• [TASK TO COMPLETE]:
Only one stretch of the records below should be repeated. It starts with the line containing "W m⁻¹ K⁻¹ |" and goes on through the line containing "[vdW-DF-cx] barium iridium", exactly as written.

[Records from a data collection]
....................

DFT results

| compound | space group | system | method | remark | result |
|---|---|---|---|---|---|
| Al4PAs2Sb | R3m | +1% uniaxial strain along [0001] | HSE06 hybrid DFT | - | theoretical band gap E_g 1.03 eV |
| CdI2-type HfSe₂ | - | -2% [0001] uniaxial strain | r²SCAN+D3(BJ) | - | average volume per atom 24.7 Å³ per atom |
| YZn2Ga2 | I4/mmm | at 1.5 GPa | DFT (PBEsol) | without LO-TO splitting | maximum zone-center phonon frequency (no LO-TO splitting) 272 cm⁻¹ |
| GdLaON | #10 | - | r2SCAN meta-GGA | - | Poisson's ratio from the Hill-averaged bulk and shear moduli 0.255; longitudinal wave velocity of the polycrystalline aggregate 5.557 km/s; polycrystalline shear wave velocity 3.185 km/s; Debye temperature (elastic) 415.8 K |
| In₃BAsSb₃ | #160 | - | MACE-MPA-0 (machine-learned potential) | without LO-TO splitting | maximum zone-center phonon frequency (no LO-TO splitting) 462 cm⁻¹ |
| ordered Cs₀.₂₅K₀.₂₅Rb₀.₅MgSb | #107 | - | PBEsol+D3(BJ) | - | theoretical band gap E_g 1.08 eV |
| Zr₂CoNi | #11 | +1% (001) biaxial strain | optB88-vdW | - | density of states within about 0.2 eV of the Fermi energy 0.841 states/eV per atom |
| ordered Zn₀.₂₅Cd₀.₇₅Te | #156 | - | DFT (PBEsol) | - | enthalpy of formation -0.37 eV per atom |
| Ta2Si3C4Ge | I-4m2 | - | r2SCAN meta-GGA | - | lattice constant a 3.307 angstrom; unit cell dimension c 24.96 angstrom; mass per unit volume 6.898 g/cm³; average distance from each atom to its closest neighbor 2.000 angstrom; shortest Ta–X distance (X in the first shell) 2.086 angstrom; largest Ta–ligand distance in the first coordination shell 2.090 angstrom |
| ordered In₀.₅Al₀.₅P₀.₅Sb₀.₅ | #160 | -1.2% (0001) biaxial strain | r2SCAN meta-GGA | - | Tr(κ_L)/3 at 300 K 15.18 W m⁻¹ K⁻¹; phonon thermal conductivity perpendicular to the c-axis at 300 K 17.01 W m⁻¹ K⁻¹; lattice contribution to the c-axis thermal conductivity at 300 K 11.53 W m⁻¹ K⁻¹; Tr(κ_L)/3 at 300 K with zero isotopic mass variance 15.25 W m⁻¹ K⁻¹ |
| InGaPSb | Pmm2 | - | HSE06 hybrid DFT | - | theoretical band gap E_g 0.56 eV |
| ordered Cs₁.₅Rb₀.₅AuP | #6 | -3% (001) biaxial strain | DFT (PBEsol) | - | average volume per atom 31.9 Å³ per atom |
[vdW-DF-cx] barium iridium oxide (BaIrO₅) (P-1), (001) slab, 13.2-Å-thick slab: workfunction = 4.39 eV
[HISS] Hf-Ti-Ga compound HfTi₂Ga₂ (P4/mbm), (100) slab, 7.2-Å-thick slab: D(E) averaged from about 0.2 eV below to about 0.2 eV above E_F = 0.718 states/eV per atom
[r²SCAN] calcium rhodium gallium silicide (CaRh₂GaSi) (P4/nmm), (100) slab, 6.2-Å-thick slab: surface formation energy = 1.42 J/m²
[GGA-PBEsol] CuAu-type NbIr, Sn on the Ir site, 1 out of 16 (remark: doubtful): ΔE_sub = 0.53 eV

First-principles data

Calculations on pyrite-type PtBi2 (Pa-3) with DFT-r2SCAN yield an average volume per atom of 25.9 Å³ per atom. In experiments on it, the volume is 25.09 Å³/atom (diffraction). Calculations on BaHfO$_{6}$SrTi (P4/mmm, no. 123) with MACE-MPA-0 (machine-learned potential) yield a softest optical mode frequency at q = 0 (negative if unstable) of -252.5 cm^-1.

....................

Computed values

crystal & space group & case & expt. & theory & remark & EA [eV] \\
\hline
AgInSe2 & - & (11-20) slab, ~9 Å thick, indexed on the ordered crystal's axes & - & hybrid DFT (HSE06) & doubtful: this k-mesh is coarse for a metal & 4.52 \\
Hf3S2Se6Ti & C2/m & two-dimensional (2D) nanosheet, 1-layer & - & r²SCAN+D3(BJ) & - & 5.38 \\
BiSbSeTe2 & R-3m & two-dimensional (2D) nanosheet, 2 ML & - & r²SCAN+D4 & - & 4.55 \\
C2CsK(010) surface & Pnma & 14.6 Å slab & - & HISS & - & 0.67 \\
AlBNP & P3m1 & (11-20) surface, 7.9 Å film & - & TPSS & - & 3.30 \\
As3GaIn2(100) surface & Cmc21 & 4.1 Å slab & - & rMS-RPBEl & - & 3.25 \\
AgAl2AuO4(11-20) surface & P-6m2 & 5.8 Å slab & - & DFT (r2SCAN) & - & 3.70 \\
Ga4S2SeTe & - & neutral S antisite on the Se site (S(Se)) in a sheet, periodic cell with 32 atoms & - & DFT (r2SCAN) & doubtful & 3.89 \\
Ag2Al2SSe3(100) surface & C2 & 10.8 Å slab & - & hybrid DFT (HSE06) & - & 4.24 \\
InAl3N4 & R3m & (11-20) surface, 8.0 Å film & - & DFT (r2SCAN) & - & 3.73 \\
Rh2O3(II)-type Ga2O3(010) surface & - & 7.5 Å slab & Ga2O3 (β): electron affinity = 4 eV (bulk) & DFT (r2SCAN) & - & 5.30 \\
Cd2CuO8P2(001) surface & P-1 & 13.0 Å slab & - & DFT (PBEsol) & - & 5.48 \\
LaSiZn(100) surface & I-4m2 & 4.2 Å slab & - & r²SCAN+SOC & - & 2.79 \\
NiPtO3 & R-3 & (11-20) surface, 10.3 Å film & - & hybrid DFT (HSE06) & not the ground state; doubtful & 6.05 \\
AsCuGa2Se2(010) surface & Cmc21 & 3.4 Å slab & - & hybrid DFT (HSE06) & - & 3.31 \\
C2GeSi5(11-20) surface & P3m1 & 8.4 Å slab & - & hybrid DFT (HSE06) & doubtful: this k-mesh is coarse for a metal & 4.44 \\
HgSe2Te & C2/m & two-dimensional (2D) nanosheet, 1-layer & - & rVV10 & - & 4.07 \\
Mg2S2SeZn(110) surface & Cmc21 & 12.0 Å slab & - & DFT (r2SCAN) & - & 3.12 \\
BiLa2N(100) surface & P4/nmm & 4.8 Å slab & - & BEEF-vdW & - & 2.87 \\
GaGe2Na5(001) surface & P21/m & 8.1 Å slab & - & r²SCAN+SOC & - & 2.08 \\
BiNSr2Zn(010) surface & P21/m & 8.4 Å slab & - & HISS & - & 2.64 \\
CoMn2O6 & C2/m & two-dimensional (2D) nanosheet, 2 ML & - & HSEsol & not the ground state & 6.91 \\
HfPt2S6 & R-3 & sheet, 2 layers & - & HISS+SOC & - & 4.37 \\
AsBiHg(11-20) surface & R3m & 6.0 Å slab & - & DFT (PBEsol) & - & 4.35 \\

....................

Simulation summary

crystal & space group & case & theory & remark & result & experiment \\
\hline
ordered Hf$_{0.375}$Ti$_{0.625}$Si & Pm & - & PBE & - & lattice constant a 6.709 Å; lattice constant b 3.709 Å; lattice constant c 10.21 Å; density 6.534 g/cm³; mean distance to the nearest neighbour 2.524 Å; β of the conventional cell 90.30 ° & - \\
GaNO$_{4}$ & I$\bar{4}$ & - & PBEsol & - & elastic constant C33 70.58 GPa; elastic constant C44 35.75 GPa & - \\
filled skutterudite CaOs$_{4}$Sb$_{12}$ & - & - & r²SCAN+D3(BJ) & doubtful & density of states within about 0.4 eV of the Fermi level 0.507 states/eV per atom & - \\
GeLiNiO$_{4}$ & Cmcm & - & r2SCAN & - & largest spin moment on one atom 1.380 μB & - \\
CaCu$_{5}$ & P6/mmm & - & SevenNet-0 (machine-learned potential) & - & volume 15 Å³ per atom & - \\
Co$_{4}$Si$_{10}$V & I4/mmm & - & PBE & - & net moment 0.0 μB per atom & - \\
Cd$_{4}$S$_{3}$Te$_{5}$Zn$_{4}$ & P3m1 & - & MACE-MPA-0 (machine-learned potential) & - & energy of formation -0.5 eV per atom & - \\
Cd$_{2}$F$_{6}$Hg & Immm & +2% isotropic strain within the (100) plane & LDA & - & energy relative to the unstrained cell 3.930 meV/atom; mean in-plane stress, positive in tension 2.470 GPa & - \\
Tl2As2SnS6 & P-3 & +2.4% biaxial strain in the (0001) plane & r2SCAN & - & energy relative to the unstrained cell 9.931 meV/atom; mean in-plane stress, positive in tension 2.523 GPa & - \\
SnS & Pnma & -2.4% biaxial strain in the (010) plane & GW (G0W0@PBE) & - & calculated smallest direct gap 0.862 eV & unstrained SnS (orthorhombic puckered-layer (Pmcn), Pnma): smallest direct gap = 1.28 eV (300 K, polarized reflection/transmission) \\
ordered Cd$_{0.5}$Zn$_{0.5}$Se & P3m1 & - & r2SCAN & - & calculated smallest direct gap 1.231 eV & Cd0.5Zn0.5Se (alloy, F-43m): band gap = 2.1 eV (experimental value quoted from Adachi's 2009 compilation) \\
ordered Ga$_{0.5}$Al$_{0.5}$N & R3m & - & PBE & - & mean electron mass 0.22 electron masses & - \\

....................

• [COMPLETED TASK]:
| ordered In₀.₅Al₀.₅P₀.₅Sb₀.₅ | #160 | -1.2% (0001) biaxial strain | r2SCAN meta-GGA | - | Tr(κ_L)/3 at 300 K 15.18 W m⁻¹ K⁻¹; phonon thermal conductivity perpendicular to the c-axis at 300 K 17.01 W m⁻¹ K⁻¹; lattice contribution to the c-axis thermal conductivity at 300 K 11.53 W m⁻¹ K⁻¹; Tr(κ_L)/3 at 300 K with zero isotopic mass variance 15.25 W m⁻¹ K⁻¹ |
| InGaPSb | Pmm2 | - | HSE06 hybrid DFT | - | theoretical band gap E_g 0.56 eV |
| ordered Cs₁.₅Rb₀.₅AuP | #6 | -3% (001) biaxial strain | DFT (PBEsol) | - | average volume per atom 31.9 Å³ per atom |
[vdW-DF-cx] barium iridium oxide (BaIrO₅) (P-1), (001) slab, 13.2-Å-thick slab: workfunction = 4.39 eV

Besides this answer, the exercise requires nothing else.